2. Landscape preset, white balance 5600K. F/20 @ 2 sec, -1 stop exposure compensation. ISO 100, 40mm. 2-stop Singh-Ray Galen Rowell Hard-Edge Graduated Neutral Density Filter.
3. Standard preset, white balance 6000K. F/20 @ .3 sec, -1 stop exposure compensation. ISO 100, 50mm. 3-stop Singh-Ray Galen Rowell Hard-Edge Graduated Neutral Density Filter.
4. Standard preset, white balance 5600K. F/20 @ 2 sec, -1 stop exposure compensation. ISO 100, 40mm. 2-stop Singh-Ray Galen Rowell Hard-Edge Graduated Neutral Density Filter,
The first two are shot with my Landscape preset and the next two are shot with my Standard preset. In my opinion, the first two are slightly more red/pink, while the next two are a little more yellow/orange. My preference would be #s 1 and 4 – one in Landscape, the other in Standard. Between #1 and #3, I felt I lost a little pop in #3 (Standard), while between #2 and #4, I think #2 (Landscape) overdid the red tones, but #4 (Standard Roll) kept it right to what I was seeing in the field.
In the end, it is obviously your personal preference and your artistic vision for the image you are capturing – and your choice when you are adjust your camera presets. Note that Galen Rowell Graduated Split Neutral Density Filters were used in all four images to balance light between the sky and the ground.

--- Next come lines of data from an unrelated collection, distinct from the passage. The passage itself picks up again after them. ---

DFT results

ωB97M-V//ωB97X-D3(BJ) predicts that the gas-phase dissociation AsCl2(NCO)⁺ → AsCl2⁺ + NCO (remark: not checked against measurements) has a 0 K dissociation energy of 1.59 eV.
ωB97M-V//ωB97X-D3(BJ) gives the gas-phase dissociation Me-amd⁺ (rearranged) → CH3NCCH3⁺ + NMe (parent molecule: the neutral radical of the N,N'-dimethylacetamidinato ligand) (remark: not checked against measurements) a 0 K dissociation energy of 0.81 eV.
ωB97M-V//ωB97X-D3(BJ) predicts that the gas-phase fragmentation of precursor ion NbCl5(OH2)⁺ to product ion NbCl5⁺ and neutral H2O (remark: not checked against measurements) has a 0 K dissociation energy of 1.11 eV.
ωB97M-V//ωB97X-D3(BJ) gives the gas-phase dissociation TaCl5(PH3)⁺ (in loosely held pieces) → TaCl5 + PH3⁺ (remark: not checked against measurements; DFT may falsely share the charge between the ion's pieces) a 0 K dissociation energy of 1.04 eV.
ωB97M-V//ωB97X-D3(BJ) predicts that the gas-phase dissociation SiMe2(vinyl)⁻ → SiMe2 + C2H3⁻ (remark: not checked against measurements) has a 0 K dissociation energy of 3.35 eV.
ωB97M-V//ωB97X-D3(BJ) gives the gas-phase dissociation SnCl4(PH3)⁺ (in loosely held pieces) → SnCl3(PH3)⁺ + Cl (remark: not checked against measurements; DFT may falsely share the charge between the ion's pieces) a 0 K dissociation energy of 1.19 eV.
ωB97M-V//ωB97X-D3(BJ) gives the gas-phase dissociation 1,2,4,5-C6H2F4⁻ → C6H2F3 (SMILES Fc1[c]cc(F)c(F)c1) + F⁻ (parent molecule: 1,2,4,5-tetrafluorobenzene) (remark: not checked against measurements; the ion is at best metastable) a 0 K dissociation energy of 1.87 eV.
ωB97M-V//ωB97X-D3(BJ) gives the gas-phase dissociation Ru(EtCp)Et⁻ → RuEt⁻ + EtCp (remark: not checked against measurements; spin-contaminated) a 0 K dissociation energy of 3.99 eV.
ωB97M-V//ωB97X-D3(BJ) predicts that the gas-phase dissociation InMe(OH)2⁺ → In(OH)2 + CH3⁺ (remark: not checked against measurements) has a 0 K dissociation energy of 2.89 eV.
ωB97M-V//ωB97X-D3(BJ) predicts that the gas-phase dissociation ZnEt2(py)⁻ → ZnEt(py)⁻ (as loosely held pieces) + C2H5 (py: pyridine) (remark: not checked against measurements) has a 0 K dissociation energy of 2.59 eV.
ωB97M-V//ωB97X-D3(BJ) predicts that the Pb + Br⁻ dissociation channel of gas-phase PbBr⁻ (remark: not checked against measurements; an atom's spin-orbit lowering may be too small) has a 0 K dissociation energy of 0.78 eV.
ωB97M-V//ωB97X-D3(BJ) gives the gas-phase dissociation POF2⁺ → POF⁺ + F (remark: not checked against measurements) a 0 K dissociation energy of 5.03 eV.
ωB97M-V//ωB97X-D3(BJ) predicts that the gas-phase dissociation HfCl2(OMe)⁻ → HfCl2⁻ + OCH3 (remark: not checked against measurements) has a 0 K dissociation energy of 4.77 eV.
ωB97M-V//ωB97X-D3(BJ) gives the OH⁻ + VO2 fragmentation channel of gas-phase VO2(OH)⁻ (remark: not checked against measurements; unsure, as CCSD(T) disagrees) a 0 K dissociation energy of 5.36 eV.
ωB97M-V//ωB97X-D3(BJ) gives the gas-phase dissociation CoOF2⁻ → CoF2 + O⁻ (remark: not checked against measurements; unsure, as CCSD(T) disagrees) a 0 K dissociation energy of 4.38 eV.
ωB97M-V//ωB97X-D3(BJ) predicts that gas-phase elimination of atomic chlorine from GaCl2(NH3)⁺ yielding GaCl(NH3)⁺ (remark: not checked against measurements) has a 0 K dissociation energy of 4.01 eV.
ωB97M-V//ωB97X-D3(BJ) predicts that gas-phase fragmentation of the SiOF2⁻ anion to SiOF⁻ and atomic fluorine (remark: not checked against measurements) has a 0 K dissociation energy of 4.65 eV.
ωB97M-V//ωB97X-D3(BJ) predicts that the gas-phase dissociation IrCp(CNMe)⁻ → IrCp⁻ + CNMe (CNMe: methyl isocyanide) (remark: not checked against measurements) has a 0 K dissociation energy of 2.99 eV.
ωB97M-V//ωB97X-D3(BJ) gives the gas-phase dissociation GeF2(OH)2⁻ → GeF(OH)2⁻ + F (remark: not checked against measurements) a 0 K dissociation energy of 3.20 eV.
ωB97M-V//ωB97X-D3(BJ) gives the gas-phase dissociation Nb(OEt)5⁺ → Nb(OEt)4⁺ + OEt (remark: not checked against measurements; a structure keeps a stray imaginary mode) a 0 K dissociation energy of 0.64 eV.
ωB97M-V//ωB97X-D3(BJ) gives the gas-phase dissociation Ga(C5Me5)⁺ → Ga⁺ + C5Me5 (remark: not checked against measurements; a structure keeps a stray imaginary mode) a 0 K dissociation energy of 2.10 eV.
ωB97M-V//ωB97X-D3(BJ) predicts that the gas-phase dissociation Ni(CO)2(NCMe)⁻ → Ni(CO)2⁻ + MeCN (NCMe: acetonitrile) (remark: not checked against measurements; the double hybrid and the other functionals disagree) has a 0 K dissociation energy of 0.50 eV.
ωB97M-V//ωB97X-D3(BJ) predicts that Ir⁺ formation from Ir(C2H4)⁺ via C2H4 loss in the gas phase (remark: not checked against measurements; a ground state's spin is unsure) has a 0 K dissociation energy of 3.32 eV.
ωB97M-V//ωB97X-D3(BJ) gives the gas-phase dissociation IrCp(CO)(NCMe)⁺ → Ir(CO)(NCMe)⁺ + Cp (NCMe: acetonitrile) (remark: not checked against measurements) a 0 K dissociation energy of 4.20 eV.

To capture the image entirely in camera, you not only need to set up your color palette and temperature, but you also need to use the right light-balancing filters. I recommend the Singh-Ray LB Warming Polarizer for use during the day and their Galen Rowell, and Daryl Benson Reverse Graduated Neutral Density Filters to balance the light, especially for sunrise and sunsets. In the lead image of Silver Falls at the start of this post, I used the LB Warming Polarizer to remove distracting reflections from the water and the leaves, which was essential to making the image work.
Here are two images of a sunrise in the Alluvial Fans from Zabriskie Point in Death Valley National Park. The first with no filter, the second with the Singh-Ray grad. The difference is very apparent and really demonstrates why you need to balance light. If I’m using my polarizer during the day, I just hand hold my grad over the polarizer if I need to balance light. During sunrise and sunset, I take off the polarizer and use a filter holder for the grad(s).
No filter. F/20 @ 1/4 sec, -2/3 stop exposure compensation. ISO 100, 30mm. Landscape preset, white balance 5800K.
Singh-Ray 3-stop Galen Rowell Hard-Edge Graduated Neutral Density Filter. F/20 @ .4 sec, -2/3 stop exposure compensation. ISO 100, 30mm. Landscape preset, white balance 5800K.
In general, for landscape images, I use my “old school” film techniques of small apertures like F/18, 20 or 22. I usually set the ISO as low as possible, usually 100, creating the long exposures that I believe help bring in more color. I also typically darken my images with exposure compensation by -1/3 to 1 full stop. This adds more contrast and pop, in my opinion.
I encourage you to give my “All in Camera” technique a try and hope this blog was helpful in helping you do that. Happy Shooting!